Wednesday 6 June 2018, 4.00PM to 5.00pm
Speaker(s): Anna Strhan
In recent years, a number of conservative Christian groups have become increasingly prominent in arguing that Christianity is being marginalised in British society and arguing for the public articulation of faith. Drawing on ethnographic fieldwork with a large conservative evangelical congregation in central London, this presentation explores conservative evangelicals’ everyday efforts to ‘go public’ with their faith – including their countercultural teachings on gender, sexuality, and other religions – and how their efforts are shaped by their sense of themselves as a persecuted minority in a secular city. Through examining their everyday interactions across a range of urban spaces and how their imaginings of the city are shaped by their faith, we see how conservative evangelicals’ self-identification as ‘aliens and strangers’ in the world both articulates and constructs their ambition to be different from others around them in the city.
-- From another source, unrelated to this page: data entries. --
DFT results

According to DD-RSH-CAM, titanium substituting for cadmium (Ti_Cd) in wurtzite CdSe (P6₃mc) (remark: this method missed its lab check on levels) has a ZPL (h⁺ capture at q = 0) of 1.50 eV. At the r²SCAN with HSE06 band edges level, molybdenum substituting for silicon (Mo_Si) in orthorhombic Si₂ON₂ (Cmc2₁) shows a ZPL energy for electron capture by the +1 charge state of 4.07 eV, a lattice relaxation energy for electron capture by the +1 charge state of 0.81 eV, a mean energy of the phonons coupled to electron capture by a center of charge +1 of 104 meV, a lower bound on the Huang–Rhys factor S for electron capture in charge state +1 of 7.8, a classical barrier for electron capture by multiphonon emission at a center of charge +1 of 3.27 eV and a 300 K emission peak width (FWHM) for capture of a CBM electron by the +1 charge state of 0.70 eV. At the DD-RSH-CAM level, rhodium substituting for molybdenum (Rh_Mo) in molybdenite (MoS₂) (P6₃/mmc) shows a ZPL energy for electron capture by the 0 charge state of 0.78 eV, a lattice relaxation energy for electron capture by the 0 charge state of 0.12 eV, a mean energy of the phonons coupled to electron capture by a center of charge 0 of 23 meV, a lower bound on the Huang–Rhys factor S for electron capture in charge state 0 of 5.4, a classical barrier for electron capture by multiphonon emission at a center of charge 0 of 0.86 eV and a photoluminescence peak energy for radiative recombination of a conduction-band electron with the defect in charge state 0 of 0.65 eV. According to DFT-HSE06, interstitial Ti in GaAl7N8 (Cm) (an ordered alloy) (remark: a lower state may be missing; this method missed its lab check on levels) has a ZPL energy for electron capture by the +3 charge state of 3.17 eV, a lattice relaxation energy for electron capture by the +3 charge state of 1.03 eV, a photoluminescence peak energy for radiative recombination of a conduction-band electron with the defect in charge state +3 of 2.14 eV and a 300 K emission peak width (FWHM) for capture of a CBM electron by the +3 charge state of 0.70 eV. At the DFT-HSE06 level, Na on Ga's site in zinc-blende GaAs (F-43m) (remark: may be too deep) shows a ZPL energy for electron capture by the -1 charge state of 0.66 eV, a lattice relaxation energy for electron capture by the -1 charge state of 0.24 eV, a mean energy of the phonons coupled to electron capture by a center of charge -1 of 19 meV, a lower bound on the Huang–Rhys factor S for electron capture in charge state -1 of 12.9, a classical barrier for electron capture by multiphonon emission at a center of charge -1 of 0.18 eV and a photoluminescence peak energy for radiative recombination of a conduction-band electron with the defect in charge state -1 of 0.42 eV. At the r²SCAN with HSE06 band edges + a polaron self-interaction correction level, boron substituting for germanium (B_Ge) in rutile GeO₂ (remark: this method missed its lab check on levels) shows a ZPL energy for electron capture by the 0 charge state of 2.36 eV, a lattice relaxation energy for electron capture by the 0 charge state of 1.10 eV, a mean energy of the phonons coupled to electron capture by a center of charge 0 of 67 meV, a lower bound on the Huang–Rhys factor S for electron capture in charge state 0 of 16.3, a classical barrier for electron capture by multiphonon emission at a center of charge 0 of 0.37 eV and a 300 K emission peak width (FWHM) for capture of a CBM electron by the 0 charge state of 0.69 eV. According to r²SCAN+rVV10 with HSE06 band edges, arsenic substituting for indium (As_In) in InP has a ZPL (h⁺ capture at q = 0) of 0.85 eV, a reorganisation energy λ for hole capture by a centre of charge 0 of 0.20 eV, an average vibrational quantum for hole capture by a center of charge 0 of 28 meV, a HR factor S, lower limit (h⁺ capture, charge state 0) of 6.9, a classical barrier for nonradiative hole capture in charge state 0 of 0.54 eV and an emission FWHM at 300 K for hole capture in charge state 0 of 0.25 eV. According to DD-RSH-CAM, chromium substituting for silicon (Cr_Si) in tetragonal ordered Ge₀.₂₅Si₀.₇₅ (P-4m2) (ordered alloy, Wyckoff position 2g with 2 Si and 2 Ge neighbors at an average distance of 2.38 Å) (remark: this method missed its lab check on levels) has a ZPL (h⁺ capture at q = -1) of 0.65 eV, a reorganisation energy λ for hole capture by a centre of charge -1 of 0.15 eV, an average vibrational quantum for hole capture by a center of charge -1 of 27 meV, a HR factor S, lower limit (h⁺ capture, charge state -1) of 5.5, a classical barrier for nonradiative hole capture in charge state -1 of 0.43 eV and a peak emission energy Eem for hole capture at charge -1 (if radiative) of 0.50 eV. According to DD-RSH-CAM, lithium in an interstitial position (Liᵢ) in tetragonal ZrO₂ (remark: a lower state may be missing; this method missed its lab check on levels) has a ZPL (h⁺ capture at q = 0) of 6.28 eV, a reorganisation energy λ for hole capture by a centre of charge 0 of 1.00 eV, an average vibrational quantum for hole capture by a center of charge 0 of 70 meV, a HR factor S, lower limit (h⁺ capture, charge state 0) of 14.3, a classical barrier for nonradiative hole capture in charge state 0 of 6.99 eV and a peak emission energy Eem for hole capture at charge 0 (if radiative) of 5.29 eV. According to r²SCAN+rVV10 with HSE06 band edges, boron substituting for arsenic (B_As) in monoclinic As₂Se₃ (C2/m) (4i site, CN = 6 (Se), mean d = 2.69 Å) (remark: this method missed its lab check on levels) has a ZPL energy for electron capture by the -1 charge state of 0.74 eV. At the DD-RSH-CAM level, sodium in an interstitial position (Naᵢ) in cubic Sc₂O₃ (remark: a lower state may be missing; the carriers may be the host's own; this method missed its lab check on levels) shows a ZPL (h⁺ capture at q = 0) of 6.10 eV, a reorganisation energy λ for hole capture by a centre of charge 0 of 1.23 eV, an average vibrational quantum for hole capture by a center of charge 0 of 63 meV, a HR factor S, lower limit (h⁺ capture, charge state 0) of 19.7, a classical barrier for nonradiative hole capture in charge state 0 of 4.80 eV and a peak emission energy Eem for hole capture at charge 0 (if radiative) of 4.86 eV. According to r²SCAN with HSE06 band edges, nickel in an interstitial position (Niᵢ) in ferroelectric LiNbO₃ (remark: a lower state may be missing) has a ZPL energy for electron capture by the +4 charge state of 3.09 eV, a lattice relaxation energy for electron capture by the +4 charge state of 1.02 eV, a mean energy of the phonons coupled to electron capture by a center of charge +4 of 67 meV, a lower bound on the Huang–Rhys factor S for electron capture in charge state +4 of 15.2, a classical barrier for electron capture by multiphonon emission at a center of charge +4 of 1.04 eV and a 300 K emission peak width (FWHM) for capture of a CBM electron by the +4 charge state of 0.67 eV.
{"compound": "cubic Cu₇Cd", "space_group": "Fm3̄m, no. 225", "method": "r2SCAN-L", "volume [Å³ per atom]": 12.8}
{"compound": "orthorhombic TiCr₂NbO₈", "space_group": "C222, no. 21", "system": "pressure: 4.5 GPa", "method": "DFT-PBEsol", "volume [Å³ per atom]": 11.1}
{"compound": "cubic Sr₃MnO", "space_group": "Pm3̄m, no. 221", "method": "r2SCAN+rVV10", "volume [Å³ per atom]": 28.3}
{"compound": "orthorhombic AuCdGa₂", "space_group": "Cmcm, no. 63", "method": "hybrid DFT (HSE06)", "volume [Å³ per atom]": 19.2}
{"compound": "GeBi2Te4", "space_group": "I-4m2", "method": "DFT-PBEsol", "volume [Å³ per atom]": 32.4, "expt.": "GeBi2Te4 (R-3m): volume = 29.61 Å³/atom (diffraction)"}
{"compound": "hexagonal K₆AsBi", "space_group": "P6̄m2, no. 187", "system": "-1% equibiaxial strain in (101̄0)", "method": "DFT-PBEsol", "volume [Å³ per atom]": 39.9}
{"compound": "cubic Ti₃Sn", "space_group": "Pm3̄m, no. 221", "system": "+1.6% equibiaxial strain in (001)", "method": "DFT (LDA)", "volume [Å³ per atom]": 16.8}
{"compound": "monoclinic Ba₂Y₂O₅", "space_group": "C2/m, no. 12", "method": "DFT-PBEsol", "volume [Å³ per atom]": 16.9}
{"compound": "hexagonal BaGe₂", "space_group": "P6/mmm, no. 191", "method": "rMS-RPBEl", "volume [Å³ per atom]": 28.8, "expt.": "BaGe2 (I41/amd): volume = 27.93 Å³/atom (diffraction)"}
{"compound": "rhombohedral Hf₃N₂", "space_group": "R3̄c, no. 167", "method": "DFT (r2SCAN)", "volume [Å³ per atom]": 13.7}
{"compound": "HgSnAs2", "space_group": "Cm", "method": "DFT-PBEsol", "remark": "doubtful: it relaxed to a cell whose proportions differ from the given one's by over 8%", "volume [Å³ per atom]": 28.5}
{"compound": "rhombohedral Sc₆TeO₁₂", "space_group": "R3̄, no. 148", "system": "pressure: 4 GPa", "method": "hybrid DFT (HSE06)", "volume [Å³ per atom]": 11.1}
{"compound": "monoclinic ordered Ga₀.₁₂₅Al₀.₈₇₅P₀.₂₅As₀.₇₅", "space_group": "Pm, no. 6", "system": "+1% equibiaxial strain in (100)", "method": "DFT (r2SCAN)", "volume [Å³ per atom]": 22.5}
{"compound": "cubic CaLu₂O₄", "space_group": "Fd3̄m, no. 227", "method": "DFT (r2SCAN)", "volume [Å³ per atom]": 15.0, "expt.": "CaLu2O4 (Pnma): volume = 13.29 Å³/atom (diffraction)"}
{"compound": "tetragonal CrRh₅", "space_group": "P4/mmm, no. 123", "system": "-2.4% [100] uniaxial strain", "method": "PET-OMat-S (machine-learned potential)", "volume [Å³ per atom]": 13.5}
{"compound": "monoclinic C₂Cl₃N", "space_group": "P2₁/c, no. 14", "system": "pressure: 1.5 GPa", "method": "DFT (LDA)", "volume [Å³ per atom]": 16.5}
{"compound": "tetragonal NbCo₄Ge₃", "space_group": "I4/mmm, no. 139", "method": "hybrid DFT (HSE06)", "remark": "doubtful: it relaxed to a cell whose proportions differ from the given one's by over 8%", "volume [Å³ per atom]": 12.8}
{"compound": "ZrO2", "space_group": "Pbcn", "method": "N12", "volume [Å³ per atom]": 12.2, "expt.": "ZrO2 (P21/c): volume = 11.88 Å³/atom (diffraction)"}
{"compound": "tetragonal YPd₂Sn₂", "space_group": "I4/mmm, no. 139", "method": "PET-MAD-S 1.6 (machine-learned potential)", "volume [Å³ per atom]": 21.8}
{"compound": "Mo3SSe3Te2", "space_group": "Cm", "method": "rev-vdW-DF2", "volume [Å³ per atom]": 22.0}
{"compound": "HfZn7", "space_group": "Fm-3m", "method": "DFT (r2SCAN)", "volume [Å³ per atom]": 15.7}
{"compound": "cubic NiSeTe", "space_group": "P2₁3, no. 198", "system": "pressure: 7.5 GPa", "method": "PET-OMat-S (machine-learned potential)", "volume [Å³ per atom]": 18.1}
{"compound": "CsNiS2", "space_group": "Immm", "method": "PET-OMat-S (machine-learned potential)", "volume [Å³ per atom]": 28.3}
{"compound": "orthorhombic Nb₃B₄", "space_group": "Immm, no. 71", "system": "+0.8% equibiaxial strain in (010)", "method": "DFT (r2SCAN)", "volume [Å³ per atom]": 10.6, "expt.": "unstrained Nb3B4 (Immm): volume = 10.97 Å³/atom (diffraction)"}
{"compound": "monoclinic Se₃S", "space_group": "C2, no. 5", "system": "C2-ordered, unlike-pair fraction 50%", "method": "rev-vdW-DF2", "volume [Å³ per atom]": 27.4}
{"compound": "rhombohedral CdPb₄S₄Se", "space_group": "R3m, no. 160", "system": "+1.5% [112̄0] uniaxial strain", "method": "DFT-PBEsol", "volume [Å³ per atom]": 25.1}
{"compound": "orthorhombic TiNbRh₆In₄", "space_group": "Pmmm, no. 47", "method": "SevenNet-l3i5 (machine-learned potential)", "volume [Å³ per atom]": 16.8}
{"compound": "cubic PuCo₃C", "space_group": "Pm3̄m, no. 221", "method": "DFT (LDA)", "volume [Å³ per atom]": 11.3}
{"compound": "orthorhombic RuOCl₂", "space_group": "Immm, no. 71", "method": "r2SCAN+D3(BJ)", "volume [Å³ per atom]": 18.3}
{"compound": "rhombohedral Al₄C₃", "method": "SOGGA", "volume [Å³ per atom]": 11.4, "expt.": "volume = 11.42 Å³/atom (diffraction)"}
{"compound": "rhombohedral FeCoPd₅", "space_group": "R3m, no. 160", "method": "EAM (force field)", "volume [Å³ per atom]": 13.9}
{"compound": "tetragonal AgCuAl₂S₄", "space_group": "I4̄2m, no. 121", "system": "pressure: 20 GPa", "method": "DFT (r2SCAN)", "volume [Å³ per atom]": 16.6}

At the same time, we see how their interactions are simultaneously shaped by secular ethical sensibilities, providing insight into the everyday lived realities of urban religion and the precariousness of attempts to stake out boundaries of moral distinctiveness in the contemporary metropolis.
Anna Strhan joins York in April 2018 as Lecturer in Sociology. Her research includes work on urban religion, religion and childhood, and the relations between religion, nonreligion and secularism. She is the author of Aliens and Strangers? The Struggle for Coherence in the Everyday Lives of Evangelicals (Oxford University Press, 2015) and co-editor of Religion and the Global City (Bloomsbury, 2017).